I was reading about std::rand, and it says that there's a bias towards smaller numbers. I'm looking in to doing large scale random number generation, and I need uniform probability over a large sample (10000+ in many cases). In most cases, I think the numbers being generated will be pushed down to values of 1000 or less via modulus.
I'm not well versed in random number generation in computers. Past the fact that the numbers you get aren't truly random, but based on seeds you pass to the generator, I don't know anything. What I'm looking for is more details about the bias of the std::rand, when it becomes a problem, and if/how to resolve issues caused by it would.
In my opinion, the best is to convert the random number to a double in the range [0,1], and then scale it the way you want. The typical method people use by the modulus % doesn't give you a uniform space of random numbers. Try this to generate a uniform random number between 0 and 1.
1 2 3
double x;
srand( time(NULL) );
x = static_cast<double>(rand())/static_cast<double>(RAND_MAX);
Or alternatively, if you want a 100% good result, use GSL (GNU Scientific Library, C based, forget about templates when you use it unless you modify the code your self) random number generator or numerical recipes (C++ based, but license is crazily strict).
@TheDestroyer: I like the simple solution you posted. I'll take some time to test it and see if it gives me satisfactory results. As for GSL, it looks nice, but licensing is a big issue. For the purposes of this project, I'm trying to avoid dealing with licenses as much as I can.
@Caligulaminus: It just so happens I am using a compiler that supports C++0x. I didn't even think about looking at what's new in the would of RNGs. I'll take a look at what it has to offer and see how it compares with the above solution.
Don't go into the hustle and costs for licensing any RNG libs. It's all there in best qualities free to take. Use the standard lib or look at boost first before doing anything else.
As to destroyers suggestion of converting to double and back: I really don't think that changes anything mathwise. I mean: rand()'s distribution deficits don't vanish with a change in representation.
As to destroyers suggestion of converting to double and back: I really don't think that changes anything mathwise. I mean: rand()'s distribution deficits don't vanish with a change in representation.
How would you then solve the dilemma to have a specific range for the random numbers?
What do you mean no problem with range? range is always a problem...!!! if he used the typical way with % to re-scale the integers he'd have a non-uniform distribution.

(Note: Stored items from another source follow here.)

At the r²SCAN level, La2Ru2SnSi in P4mm shows a second-order elastic constant C33 of 85.33 GPa, a second-order elastic constant C44 of 17.24 GPa, a ν (Hill average) of 0.291, a polycrystalline longitudinal sound velocity of 3.973 km s⁻¹, a polycrystalline transverse sound velocity of 2.156 km s⁻¹ and a Debye temperature derived from elastic moduli of 250.6 K. According to HSE, nitrogen-site fluorine in pyrite-type GeN2 in Pa-3 (6.25% F) has a computed largest spacing between adjacent energy levels near the Fermi level of 3.554 eV and a computed HOMO-LUMO energy gap ΔEHL of 3.554 eV.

Calculated properties

[WC] Ag1 Bi1 Cs1 I6 K1 (#216) (remark: doubtful: it includes the strain energy of another functional's geometry): formation energy = -0.97 eV/atom
[SevenNet-0 (machine-learned potential)] Cl3 Cs2 Hg1 I3 Pd1 (#42): formation energy = -1.08 eV/atom
[PBEsol] Cl6 K2 W1 (#225) (remark: doubtful: it includes the strain energy of another functional's geometry): formation energy = -1.37 eV/atom; vs measured: formation enthalpy = -1380 kJ/mol (single crystal, 298 K)
[PBEsol] Cd2 Hf1 O6 Sn1 (#146): formation energy = -2.04 eV/atom
[LDA] Mo1 Se1 Te3 W1 (#6) (remark: doubtful: it includes the strain energy of another functional's geometry): formation energy = -0.30 eV/atom
[PBE+D3] InAlO3 (R3c) (remark: doubtful: it includes the strain energy of another functional's geometry): formation energy = -2.32 eV/atom
[PET-OMat-S+D3(BJ) (machine-learned potential)] ordered In₀.₂Ga₀.₈As (#82): formation energy = -0.26 eV/atom
[rVV10] Ge1 O4 Sn2 Zn1 (#6): formation energy = -1.29 eV/atom
[SevenNet-0 (machine-learned potential)] Cd2 Mg1 O6 Zn3 (#5): formation energy = -1.50 eV/atom
[optB88-vdW] CdSiSeTe2 (R3m), sheet, 1 layer: formation energy = -0.04 eV/atom
[PBEsol] Al1 Ga2 In1 O6 (#8) (remark: doubtful: it includes the strain energy of another functional's geometry): formation energy = -2.07 eV/atom
[PET-MAD-S 1.6 (machine-learned potential)] C1 Ge2 Si3 (#156): formation energy = 0.31 eV/atom
[PET-OMat-S (machine-learned potential)] Co5 Os1 (#155): formation energy = 0.08 eV/atom
[PBEsol] MgCd2PAs (P3m1): formation energy = -0.22 eV/atom
[MACE-MPA-0 (machine-learned potential)] CaMg9FeCo (P-6m2): formation energy = 0.11 eV/atom
[r2SCAN+D4] In2Al3Sb5 (R3m) (remark: doubtful: it includes the strain energy of another functional's geometry): formation energy = -0.22 eV/atom
[PBE] Ag2 Ge1 S3 (#36): formation energy = -0.23 eV/atom; vs measured: formation enthalpy = -198 kJ/mol, or -0.342 eV/atom (298 K, EMF)
[PBEsol] Al1 Ga1 La2 O6 (#87): formation energy = -3.09 eV/atom
[WC] Co1 Ni4 (#12) (remark: doubtful: it includes the strain energy of another functional's geometry): formation energy = -0.01 eV/atom
[PBE] Co1 Mo2 Pt1 Si8 (#10): formation energy = -0.19 eV/atom
[PBEsol] PtNiGeSi (Pmc21) (remark: doubtful: it includes the strain energy of another functional's geometry): formation energy = -0.51 eV/atom
[PBEsol] ordered Hf₀.₂₅Ti₀.₇₅O₂ (#12): formation energy = -3.24 eV/atom
[PET-MAD-S 1.6 (machine-learned potential)] In4As3Sb (P-43m): formation energy = -0.32 eV/atom
[PBEsol] orthorhombic LaScO₃: formation energy = -3.61 eV/atom
[PBE] PtAl (P4/mmm): formation energy = -0.92 eV/atom; vs measured: PtAl (P213): formation enthalpy = -1.036 eV/atom (quoted from the de Boer and Pretorius compilations)
[PBE] ordered PdGe₀.₅Si₀.₅ (#31) (remark: doubtful: it includes the strain energy of another functional's geometry): formation energy = -0.44 eV/atom
[PBE] N2 Nb1 V1 (#156): formation energy = -0.81 eV/atom
[r2SCAN] Pt2Ni2Ga3Al3 (Pm) (remark: doubtful: it includes the strain energy of another functional's geometry): formation energy = -0.68 eV/atom
[PET-OMAD-S (machine-learned potential)] Os1 S1 Sb1 (#14): formation energy = -0.32 eV/atom
[PET-OMat-S (machine-learned potential)] PtNi7 (C2/m): formation energy = -0.03 eV/atom
[r2SCAN] Li3Al2 (R-3m) (remark: doubtful: it includes the strain energy of another functional's geometry): formation energy = -0.19 eV/atom
[rev-vdW-DF2] C2 Hf1 In1 (#10) (remark: doubtful: it includes the strain energy of another functional's geometry): formation energy = 0.34 eV/atom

GdTaSi [P4/nmm, No. 129] by r2SCAN -> interband ε2 (3 eV) 17, interband ε2 (5 eV) 8.0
First-principles data

formula & space group & system & experiment & functional & remark & result \\
\hline
molybdenum triboride & #166 & - & - & SCAN+rVV10 & - & density of states within about 0.2 eV of the Fermi level 0.103 states/eV per atom \\
Pt3Al & Pm-3m & - & Pt3Al (P4/mbm): formation enthalpy = -280 kJ/mol (quoted from the de Boer 1988 and Pretorius 1991 compilations) & PBEsol & - & energy of formation -0.71 eV per atom \\
Cd3Zn3S2Te4 & Cm & +1.5% biaxial strain in the (001) plane & - & r²SCAN & - & calculated smallest direct gap 0.613 eV \\
BaSrCrTaO$_6$ & #216 & - & - & PBEsol & not the ground state & mean electron mass 0.54 electron masses \\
According to HSE06, MgCd2Cl6 (C2/m, no. 12) (with the lattice vectors of MgZn2Cl6) has a calculated minimum vertical band gap of 5.518 eV.

According to PBEsol+DMFT, PtCo7 (P-6m2, no. 187) has a calculated band gap of 0.00 eV.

Calculated properties

| Crystal | System | Method | Result |
|---|---|---|---|
| substitutional Ge at the Si site 1.4 Å below the Si-terminated (011) surface of MnP-type RhSi | b < a < c setting | rev-vdW-DF2 | height of Ge above the clean surface's top atoms -1.37 Å; displacement of Ge from the lattice site 0.06 Å; distance from Ge to the nearest Rh 2.43 Å; distance from Ge to the nearest Si 2.56 Å; Bader charge of Ge 0.34 e; largest displacement of a host atom 0.11 Å |
| one germanium atom incorporated on the cobalt sublattice of CoSi at 0.9 Å below the Co/Si-terminated (100) face | Ge moves off-site on relaxation | rev-vdW-DF2 | height of Ge above the clean surface's top atoms 1.03 Å; displacement of Ge from the lattice site 1.90 Å; distance from Ge to the nearest Si 2.47 Å; distance from Ge to the nearest Co 2.58 Å; Bader charge of Ge 0.07 e; largest displacement of a host atom 0.18 Å |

Simulation summary

[SevenNet-l3i5 (machine-learned potential)] Nb3Mo2WRu3Ni3 [P-1, #2]: B0 = 218 GPa
[HSE06 hybrid DFT] CsNaS [P4/nmm, #129]: calculated bandgap = 3.49 eV
[HSE06 hybrid DFT] VO2(R), (110) in-plane biaxial strain of +1.5% (remark: doubtful): calculated bandgap = 0.21 eV; vs lab value: unstrained VO2 (monoclinic M): band gap = 0.7 eV (approximate, insulating low-temperature phase)
[rMS-RPBEl] LiAgB2S4 [I-4, #82]: electron band mass = 0.44 m_0
[LAK] SnPb3Ge4Si4 [P1, #1]: DOS within ~0.4 eV of EF = 0.066 states/eV per atom
[DFT-LDA] In2GaAlP4 [Cm, #8] (remark: doubtful: it includes the strain energy of another functional's geometry): heat of formation = -0.32 eV per atom
[HSE06 hybrid DFT] HfNb4 [R-3m, #166], lattice parameters set to TiNb4 values: DOS within ~0.2 eV of EF = 1.071 states/eV per atom
[rVV10] PdPt2Se6 [R-3, #148]: heat of formation = -0.32 eV per atom
[PET-OMat-S (machine-learned potential)] HgLaScCd [F-43m, #216]: longitudinal sound velocity vl (polycrystalline) = 2.992 km s⁻¹, transverse sound velocity vt of the polycrystalline aggregate = 1.246 km s⁻¹, ΘD (elastic) = 140.6 K
[r2SCAN meta-GGA] Rh [P6_3/mmc, #194], (0001) plane strained biaxially by +2%, remaining dimensions unchanged: mean nearest-neighbour (NN) spacing = 2.707 Å, shortest center-to-vertex distance in the Rh coordination polyhedron = 2.707 Å, longest Rh bond length in the first coordination shell = 2.742 Å
[GGA-PBEsol] FrBiF6 [R-3, #148]: C33 = 22.44 GPa, C44 = 2.85 GPa, Hill-averaged Poisson ratio = 0.255, longitudinal sound velocity vl (polycrystalline) = 1.692 km s⁻¹, transverse sound velocity vt of the polycrystalline aggregate = 0.970 km s⁻¹, ΘD (elastic) = 117.8 K
[RS-DDH+SOC] Cs3RbS2 [P-4m2, #115]: calculated bandgap = 3.83 eV
[r2SCAN meta-GGA] Ba4Tl3InSb4 [Cm]: heat of formation = -0.84 eV per atom
[r2SCAN meta-GGA] LiYRhP [F-43m, #216]: D_calc = 6.148 g/cm^3, mean nearest-neighbour (NN) spacing = 2.721 Å, unit cell dimension a = 6.284 Å, mean P-site bond distance (CN = 8) = 2.721 Å
[PBEsol+SOC] RuAlCl6 [R-3m] (remark: not the ground state): highest spin moment of any atom = 0.711 μB, maximum magnitude of the site-projected orbital moment = 0.697 μB
[GGA-PBEsol] SnPbGe2 [Pmc2_1, #26]: B0 = 47 GPa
Calculated properties

rhombohedral PbSiAs2 in #160 / DFT-HSE06 / computed band gap 0.45 eV
rhombohedral perovskite lanthanum aluminum oxide / HSE06+D3(BJ) / computed band gap 5.55 eV [experiment: band gap 5.6 eV (single crystal, optical measurement)]
monoclinic GeSiO4 in #10 / HSE06+D3(BJ) / computed band gap 5.14 eV
rhombohedral Pb2ZrTiO6 (lead zirconate titanate 50/50) in #160, -3% strain applied along the [0001] axis / DFT-PBEsol / computed band gap 2.53 eV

Simulation summary

crystal; symmetry; case; theory; result
CuNi2Co3; P4/mmm; -; WC; "DOS within ~0.2 eV of EF 1.078 states/eV per atom; spin polarization P close to the Fermi level -71.37 %; maximum atom-resolved spin moment 1.716 Bohr magnetons"
cubic vanadium carbide; -; -; rVV10; "DOS within ~0.2 eV of EF 0.593 states/eV per atom; mean Fermi speed 4.491 10⁵ m/s"
HfTaIn4; P4/mmm; -1% biaxial strain in the (001) plane; HISS+SOC; "DOS within ~0.2 eV of EF 0.338 states/eV per atom; E_strained − E_unstrained 2.868 meV atom⁻¹; mean in-plane stress (negative in compression) -2.175 GPa"
orthorhombic CoSi (cobalt monosilicide); Pnma; -2.4% biaxial strain in the (001) plane; optB88-vdW; "DOS within ~0.2 eV of EF 0.507 states/eV per atom; E_strained − E_unstrained 13.58 meV atom⁻¹; mean in-plane stress (negative in compression) -8.204 GPa"
orthorhombic TiCoCuAl; Pmm2; -; WC; "DOS within ~0.2 eV of EF 0.742 states/eV per atom; mean Fermi speed 3.174 10⁵ m/s"
monoclinic W₂Nb₂Si₃Ge; Pm; -; DFT-PBEsol; "DOS within ~0.2 eV of EF 0.479 states/eV per atom; G_Hill 56.27 GPa; Young's modulus E in the Hill approximation 153.9 GPa; Hill-averaged Poisson ratio 0.367; isotropic aggregate VP 5.293 km s⁻¹; transverse sound velocity vt of the polycrystalline aggregate 2.424 km s⁻¹"
tetragonal TaGaAs; P4/nmm; -; hybrid DFT (HSE06); DOS within ~0.2 eV of EF 0.312 states/eV per atom
LaYBi2; R-3m; +1% biaxial strain in the (10-10) plane, other dimensions held; rev-vdW-DF2; DOS within ~0.2 eV of EF 0.149 states/eV per atom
We ran r2SCAN on ordered MgS0.5Se0.25Te0.25 (P-4m2) and found that its mean atomic volume is 25.9 Å³/atom.
We ran rVV10 on C6H16Al2Cl4N2 (P-1) (at 0.5 GPa) and found that its mean atomic volume is 10.7 Å³/atom.
When InSH (Pm) is calculated with r²SCAN+D3(BJ), the mean atomic volume is 22.2 Å³/atom.
We ran PBEsol on Co4Pt5Ni (P4/mmm) (1.5 GPa) and found that its mean atomic volume is 12.8 Å³/atom.
When C24H15F6O8PS8 (P-1) is calculated with rVV10, the mean atomic volume is 11.2 Å³/atom.
We ran r2SCAN on Li2CaAg2P2 (R-3m) (-2.4% biaxial strain in the (10-10) plane) and found that its mean atomic volume is 16.9 Å³/atom.
When AgBC4N4 (P-43m) (1.5 GPa) is calculated with r2SCAN, the mean atomic volume is 18.2 Å³/atom.
When ZnIn2GeO6 (P4/mmm) is calculated with MACE-MPA-0 (machine-learned potential), the mean atomic volume is 11.4 Å³/atom.
When Pt2NiGe (Fmmm) is calculated with PET-OMat-S (machine-learned potential), the mean atomic volume is 14.2 Å³/atom.
When SnZrV2Se8 (P2/m) (1 GPa) is calculated with r²SCAN+D3(BJ), the mean atomic volume is 22.6 Å³/atom.
We ran r2SCAN on Mn4Co3Fe (P4/mmm) (remark: doubtful) and found that its mean atomic volume is 11.6 Å³/atom.
We ran HSE06+D3 on C4H20Cl6Ir2O6 (P-1) (2 GPa) and found that its mean atomic volume is 10.1 Å³/atom.
When Sc2Pd4ZnIn (R-3m) is calculated with PET-OMAD-S (machine-learned potential), the mean atomic volume is 16.2 Å³/atom.
When LiCaBi (P63/mmc) is calculated with PET-OMat-S (machine-learned potential), the mean atomic volume is 26.5 Å³/atom.
When Co2Ni3Al3 (Amm2) (5 GPa) is calculated with BEEF-vdW, the mean atomic volume is 11.4 Å³/atom.
We ran PBEsol on CsRb2ReO4 (I-4) and found that its mean atomic volume is 21.7 Å³/atom.
When Mg4PtPd2Ag (R-3m) is calculated with PET-OMat-S (machine-learned potential), the mean atomic volume is 16.7 Å³/atom.
When TaMo7 (P4/mmm) (under uniaxial strain of -0.8% in the [110] direction) is calculated with SevenNet-0 (machine-learned potential), the mean atomic volume is 16.2 Å³/atom.
When ordered LiSn1.5Si0.5Te3 (C2/m) is calculated with r2SCAN, the mean atomic volume is 27.7 Å³/atom.
When ordered Ga0.2Al0.8As0.4Sb0.6 (I-4m2) ((001) plane strained biaxially by -1%) is calculated with PET-OMat-S+D3(BJ) (machine-learned potential), the mean atomic volume is 26.3 Å³/atom.
When WNb2S6 (P-6m2) is calculated with LDA, the mean atomic volume is 18.0 Å³/atom.
In experiments on YCo2 (Fd-3m), the volume is 15.65 Å³/atom (diffraction). We ran PET-OMat-S (machine-learned potential) on cubic Laves phase YCo2 (Fd-3m) and found that its mean atomic volume is 15.2 Å³/atom.
When Rh2GeAs (Pmc21) is calculated with MACE-MPA-0 (machine-learned potential), the mean atomic volume is 15.8 Å³/atom.
When PdGe (Pnma) is measured, the volume is 15.75 Å³/atom (diffraction). When PdGe (P63/mmc) is calculated with PBEsol, the mean atomic volume is 16.6 Å³/atom.
We ran PET-OMAD-S (machine-learned potential) on Pb3CdS4 (R-3m) and found that its mean atomic volume is 24.1 Å³/atom.
When C4H6Cl10Ge4 (P-1) is calculated with rVV10, the mean atomic volume is 19.0 Å³/atom.
When Sr5CaCd4 (P4/mmm) is calculated with PBEsol, the mean atomic volume is 34.4 Å³/atom.
We ran r2SCAN on Sc3Ni2Cu (P-3m1) and found that its mean atomic volume is 16.0 Å³/atom.
When Y6As2Sb3Bi (C2/m) ((001) plane strained biaxially by -1%) is calculated with r2SCAN, the mean atomic volume is 28.0 Å³/atom.
When ordered Mg0.25Zn0.5Hg0.25S0.25Te0.75 (Pm) is calculated with r2SCAN, the mean atomic volume is 29.0 Å³/atom.
We ran rev-vdW-DF2 on HfMo2SnS8 (P2/m) (at 4 GPa) and found that its mean atomic volume is 18.5 Å³/atom.
In the lab, SiC (27-layer polytype, R3m) shows a volume of 10.34 Å³/atom (diffraction). When SiC (P3m1) is calculated with revTPSS, the mean atomic volume is 10.3 Å³/atom.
Na<sub>2</sub>MgGeTe<sub>4</sub> [I-4]; r²SCAN (remark: doubtful: it relaxed to a cell whose proportions differ from the given one's by over 8%); Debye temperature derived from elastic moduli: 113.0 K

TaVP2 in Pmm2 was studied in PBEsol, where its density of states within about 0.2 eV of the Fermi level equals 0.243 states/eV per atom.
Within PBE, trigonal CaCdZnSb2 in P3m1 (biaxial ε_∥ = -1%, (0001) plane) is found to have a density of states within about 0.2 eV of the Fermi level of 0.023 states/eV per atom, an energy relative to the unstrained cell of 1.464 meV/atom and a mean in-plane stress, positive in tension of -0.871 GPa.
monoclinic Pd3Co2NiSi3 in Pm (lattice parameters set to Pd3Pt2NiSi3 values) was studied in PBEsol, where its density of states within about 0.2 eV of the Fermi level equals 0.674 states/eV per atom, its spin polarisation near the Fermi level equals -38.33 % and its largest spin moment on one atom equals 0.933 μB.
Within PBE, orthorhombic FeNiB in Fmmm (-3% (010) biaxial strain, out-of-plane dimension fixed) is found to have a density of states within about 0.2 eV of the Fermi level of 0.831 states/eV per atom, a spin polarisation near the Fermi level of -7.80 %, a largest spin moment on one atom of 1.601 μB, an energy relative to the unstrained cell of 31.31 meV/atom and a mean in-plane stress, positive in tension of -19.22 GPa.
Within AM05, Mg2HgZnO4 in P4mm (remark: doubtful) is found to have a density of states within about 0.2 eV of the Fermi level of 0.039 states/eV per atom.
rhombohedral WHfCSi in R3m (lattice parameters set to WTiCSi values) was studied in r2SCAN, where its density of states within about 0.2 eV of the Fermi level equals 0.477 states/eV per atom and its mean Fermi velocity equals 4.270 10⁵ m/s.
Within r2SCAN, tetragonal YNi2Si2 in I4/mmm (uniaxial strain ε = +1.6% along [100]) is found to have a density of states within about 0.2 eV of the Fermi level of 0.567 states/eV per atom, an energy relative to the unstrained cell of 2.234 meV/atom and a uniaxial stress, positive in tension of 3.292 GPa.
hexagonal CeAuSn in P6_3mc (uniaxial strain ε = -1% along [0001]) was studied in PBEsol (remark: doubtful), where its density of states within about 0.2 eV of the Fermi level equals 2.020 states/eV per atom.
orthorhombic P in Cmce (biaxial ε_∥ = +1%, (010) plane) was studied in LDA, where its density of states within about 0.2 eV of the Fermi level equals 0.046 states/eV per atom, its energy relative to the unstrained cell equals 1.831 meV/atom and its mean in-plane stress, positive in tension equals 1.690 GPa.
Within r2SCAN, WTiO4 in Cmmm is found to have a density of states within about 0.2 eV of the Fermi level of 0.591 states/eV per atom.
orthorhombic WMo in Cmme (biaxial ε_∥ = -0.75%, (001) plane) was studied in PW91, where its density of states within about 0.2 eV of the Fermi level equals 0.557 states/eV per atom and its mean Fermi velocity equals 7.393 10⁵ m/s.
tetragonal TiNbN2 in P4/mmm was studied in PBE, where its density of states within about 0.2 eV of the Fermi level equals 0.478 states/eV per atom and its mean Fermi velocity equals 7.667 10⁵ m/s.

DFT results

Cd₂CaP₂ (space group P3̄m1), (112̄0) slab, slab thickness = 4.3 Å / GGA-PBE (remark: doubtful: it includes the strain energy of another functional's geometry) / surface energy σ 0.6 J/m2
GeC (space group P6₃/mmc), isolated sheet, 2-layer slab / HSE / conduction band minimum below the vacuum level 3.5 eV
Ag, (111)-oriented slab, approximately 9 Å thick, with Fe on the outermost Ag sites / GGA-PBE / magnetization M 1.5 Bohr magnetons per atom
Zn₃Cd₂MgO₆, (101̄0)-oriented slab, t_film ≈ 10 Å, surface ∥ parent {11-20}_hex / LDA / IP 6.2 eV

Calculated properties

| Formula | Symmetry | System | Functional | Formation energy [eV] |
|---|---|---|---|---|
| PtAu2Zn | P4/mmm | neutral Zn-on-Pt antisite, 32-atom cell, from the pure elements | PET-OMat-S (machine-learned potential) | 0.34 |
| Hf$_{5}$ZrN$_{4}$O$_{6}$ | No. 8 | neutral vacant Hf site (Va$_{Hf}$) (site 4 of 5), 32-atom cell, from the pure elements | GGA-PBEsol | 13.69 |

1. C14H10BrN3O3S [P-1]: r2SCAN+rVV10 average C Bader charge 0.19 e, average H Bader charge 0.18 e, average O Bader charge -0.73 e, average N Bader charge -0.75 e, average S Bader charge 0.04 e, average Br Bader charge -0.07 e
2. U2AsN2 [P-3m1]: r2SCAN meta-GGA product of resistivity and electron mean free path along the least favourable axis 55.9 ×10⁻¹⁶ Ω m², degree of spin polarization of the current 100 %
Calculations on Ir6Ti6YZr5 (P-1) (short dopant–dopant distance) with DFT-r2SCAN yield a d_min(Y–Y) of 3.188 angstrom.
| Compound | Symmetry | System | Theory | Remark | Result | measured |
|---|---|---|---|---|---|---|
| O6 Si2 Zr1 | C222, #21 | - | DFT (r2SCAN) | - | average electron effective mass 0.60 mₑ | - |
| Nb1 O2 | C2/m, #12 | biaxially strained by +2.25% in the (001) plane | DFT (PBE) | - | a-axis length 13.56 Å; cell parameter along the b axis 3.973 Å; unit-cell edge length c 6.792 Å; volumetric mass density 4.889 g cm⁻³; average nearest-neighbor distance ⟨d<sub>NN</sub>⟩ 1.964 Å; min. Nb–1NN distance 1.788 Å | unstrained Nb1 O2 (I41/a): density = 5.9 g/cm³ (X-ray) |
| Nb1 Se4 Tl3 | I-43m, #217 | - | WC | - | directionally averaged hole effective mass (harmonic mean) 0.714 mₑ | - |
| Fe1 Sb2 Sc3 Y3 | Amm2, #38 | +1% [010] uniaxial strain | DFT (r2SCAN) | - | electronic density of states near the Fermi level (within about 0.2 eV) 0.946 states/eV per atom; E(ε) − E(0) 0.616 meV atom⁻¹; uniaxial stress (+ tensile, − compressive) 0.793 GPa | - |
| Si4 Ta1 Ti1 | F222, #22 | - | DFT (PBEsol) | - | atomic volume 14.1 A^3/atom | - |
| Al1 Cu2 In1 O4 | P-3m1, #164 | - | SevenNet-0+D3(BJ) (machine-learned potential) | - | G<sub>H</sub> 37.23 GPa; VRH Young's modulus 102.8 GPa; single-crystal elastic constant C11 173.0 GPa; single-crystal elastic constant C12 81.57 GPa; single-crystal elastic constant C13 110.8 GPa; single-crystal elastic constant C33 480.2 GPa | - |
| Hf1 O8 Si2 Zr1 | I-4m2, #119 | - | DFT (PBE) | - | G<sub>H</sub> 100.3 GPa; VRH Young's modulus 259.3 GPa; single-crystal elastic constant C11 383.0 GPa; single-crystal elastic constant C12 59.52 GPa; single-crystal elastic constant C13 142.9 GPa | - |
| Al2 N1 P1 | P3m1, #156 | biaxially strained by -2.25% in the (10-10) plane | DFT (PBE) | without LO-TO splitting | highest phonon wavenumber at q = 0 (without LO–TO splitting) 663 cm^-1 | - |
First-principles data

* (100)-oriented MoPt2 surface (Immm), 5.5 Å thick film: r2SCAN workfunction 5.1 eV
* (100)-oriented InGa4Al surface (C2/m), 13.5 Å thick film: PBEsol workfunction 4.0 eV
* (11-20)-oriented Ru2Co surface (P-6m2), 4.0 Å thick film: HSEsol workfunction 4.3 eV
* (101)-oriented La2Rh2Pd surface (P4/mbm), 12.0 Å thick film: HSE06 workfunction 2.7 eV
* TiPd2Sn, slab model of the (100) surface, ~8 Å thick ({110} of the parent tetragonal lattice), outermost Pd replaced by Rh: PBEsol workfunction 4.2 eV
* TiCoAl2 (R-3m), (11-20) surface, 4.1 Å film: r2SCAN workfunction 4.0 eV
* (10-10)-oriented Mg3PtAl3Ge2 surface (P-62m), 5.8 Å thick film: PBEsol workfunction 4.1 eV
* (11-20)-oriented TaCoNiSi3 surface (R3m), 5.8 Å thick film: LDA workfunction 4.5 eV
* Ti2VCN2 (I4/mmm), (110) surface, 8.3 Å film: HSE06 workfunction 3.2 eV
* (010)-oriented HfW3C4 surface (C2/m), 4.7 Å thick film: r2SCAN workfunction 4.4 eV
* yttrium monosulfide, slab model of the (001) surface, about 11 Å thick, with lutetium in place of the outermost yttrium: HSE12s (remark: doubtful: this k-mesh is coarse for a metal) workfunction 2.1 eV
* (010)-oriented Au6Ag5Ge surface (C2/m), 4.3 Å thick film: HSE12s workfunction 4.4 eV
* (11-20)-oriented Ti6GaC surface (R-3), 7.7 Å thick film: LDA workfunction 3.4 eV
* CaRuCuSi2, slab model of the (100) surface, about 8 Å thick, with lanthanum in place of the outermost calcium: LDA workfunction 3.9 eV
* gamma′-Ni3Al (Pm-3m), (311) surface, 6.4 Å film: vdW-DF2 workfunction 4.8 eV
* (110)-oriented Ti3Ru2 surface (P4/mmm), 4.3 Å thick film: r2SCAN workfunction 4.2 eV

{"formula": "rhodochrosite (MnCO3)", "case": "(0001)-layered antiferromagnetic order", "xc": "GGA-PBE", "net spin moment [Bohr magnetons per atom]": 0.0}
{"formula": "B20 MnSi", "xc": "GGA-PBE", "net spin moment [Bohr magnetons per atom]": 0.5, "lab value": "saturation moment per atom = 0.2 μB (cubic B20, single crystal, SQUID magnetometry)"}
{"formula": "La2FeAlO6", "sg": "P4/mmm", "case": "at 10 GPa", "xc": "GGA-PBE", "net spin moment [Bohr magnetons per atom]": 0.2}
{"formula": "tetragonal V2RuFe", "sg": "P4/mmm", "case": "(100)-plane biaxial strain: +1.6%, cell clamped out of plane", "xc": "GGA-PBEsol", "net spin moment [Bohr magnetons per atom]": 0.3}
{"formula": "tetragonal GdYN2", "sg": "P4/mmm", "xc": "WC", "net spin moment [Bohr magnetons per atom]": 1.7}
{"formula": "rhombohedral Ti2AlRuO6", "sg": "R3", "xc": "GGA-PBEsol", "net spin moment [Bohr magnetons per atom]": 0.1}
{"formula": "NaCl-type CeP", "xc": "PBE+D3", "net spin moment [Bohr magnetons per atom]": 0.2}
{"formula": "orthorhombic ZrFe6Si6", "sg": "Cmmm", "xc": "GGA-PBEsol", "net spin moment [Bohr magnetons per atom]": 0.0}
{"formula": "monoclinic AgVO2F2", "sg": "P2_1/m", "xc": "PBE+U", "net spin moment [Bohr magnetons per atom]": 0.0}
{"formula": "orthorhombic CrFePtPd", "sg": "Pmm2", "case": "[001]–[010] shear strain: +3.38%", "xc": "GGA-PBEsol", "net spin moment [Bohr magnetons per atom]": 0.0}
{"formula": "monoclinic Na3FeO3", "sg": "P2_1/c", "xc": "r²SCAN", "net spin moment [Bohr magnetons per atom]": 0.0}
{"formula": "cubic KEuHfWO6", "sg": "F-43m", "case": "3 GPa", "xc": "GGA-PBEsol", "net spin moment [Bohr magnetons per atom]": 0.7}
{"formula": "orthorhombic VSe", "sg": "Cmcm", "case": "(001) biaxial strain, ε = +3%", "xc": "GGA-PBEsol", "net spin moment [Bohr magnetons per atom]": 0.0}
{"formula": "orthorhombic Sr3Mo2CoO9", "sg": "Cmcm", "xc": "r²SCAN", "net spin moment [Bohr magnetons per atom]": 0.1}
{"formula": "monoclinic CrTiCN", "sg": "Cm", "case": "(001) biaxial strain, ε = +1.2%", "xc": "GGA-PBEsol", "net spin moment [Bohr magnetons per atom]": 0.0}
{"formula": "tetragonal RuCoNi", "sg": "I4mm", "xc": "LDA", "remark": "doubtful", "net spin moment [Bohr magnetons per atom]": 0.0}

He doesn't want random numbers over the whole range of integers...!!!! otherwise he'd have disapproved of my conversions. The whole point of the conversion is rescaling the random numbers...!!! omg...!
Ups - You're right.
Anyway, the solution x = rand() / (double)RAND_MAX doesn't help if the source (rand()) does not yield uniformly distributed values in the first place.
Shadowayex should definitely look into the new C++11 features.